First Union Residential Securitization
  Transactions, Inc.
One First Union Center
Charlotte, North Carolina  28288-0600

         Re:      FURST Home Equity Loan Trust 1996-2 Home Equity Loan 
                  Asset-Backed Certificates, Series 1996-2

Ladies and Gentlemen:

         We have acted as special counsel for First Union Residential
Securitization Transactions, Inc. (the "Depositor"), a North Carolina
corporation, in connection with the purchase of certain closed-end fixed rate
home equity loans (the "Mortgage Loans") pursuant to the Mortgage Loan Purchase
Agreement, dated as of December 1, 1996 (the "Purchase Agreement") between First
Union National Bank of North Carolina, as seller (the "Seller") and the
Depositor, and the sale by the Depositor of the Mortgage Loans to FURST Home
Equity Loan Trust 1996-2 (the "Trust") created by the Pooling and Servicing
Agreement, dated as of December 1, 1996 (the "Pooling and Servicing Agreement")

# [TASK STATEMENT]
According to the letter about FURST Home Equity Loan Trust 1996-2, which party to the Mortgage Loan Purchase Agreement is the seller?

# [SOURCE DATA]
Calculated results with some random noise added

* diamond cubic Si [Fd-3m], Ga on Si's site next to P on Si's site: approximate hybrid DFT (HSE06) association energy (energy cost of separating the pair) for Ga_{Si}′ + P_{Si}^{•} -> (Ga_{Si}-P_{Si})^{×} 0.84 eV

# [EXERCISE RESULT]
First Union National Bank of North Carolina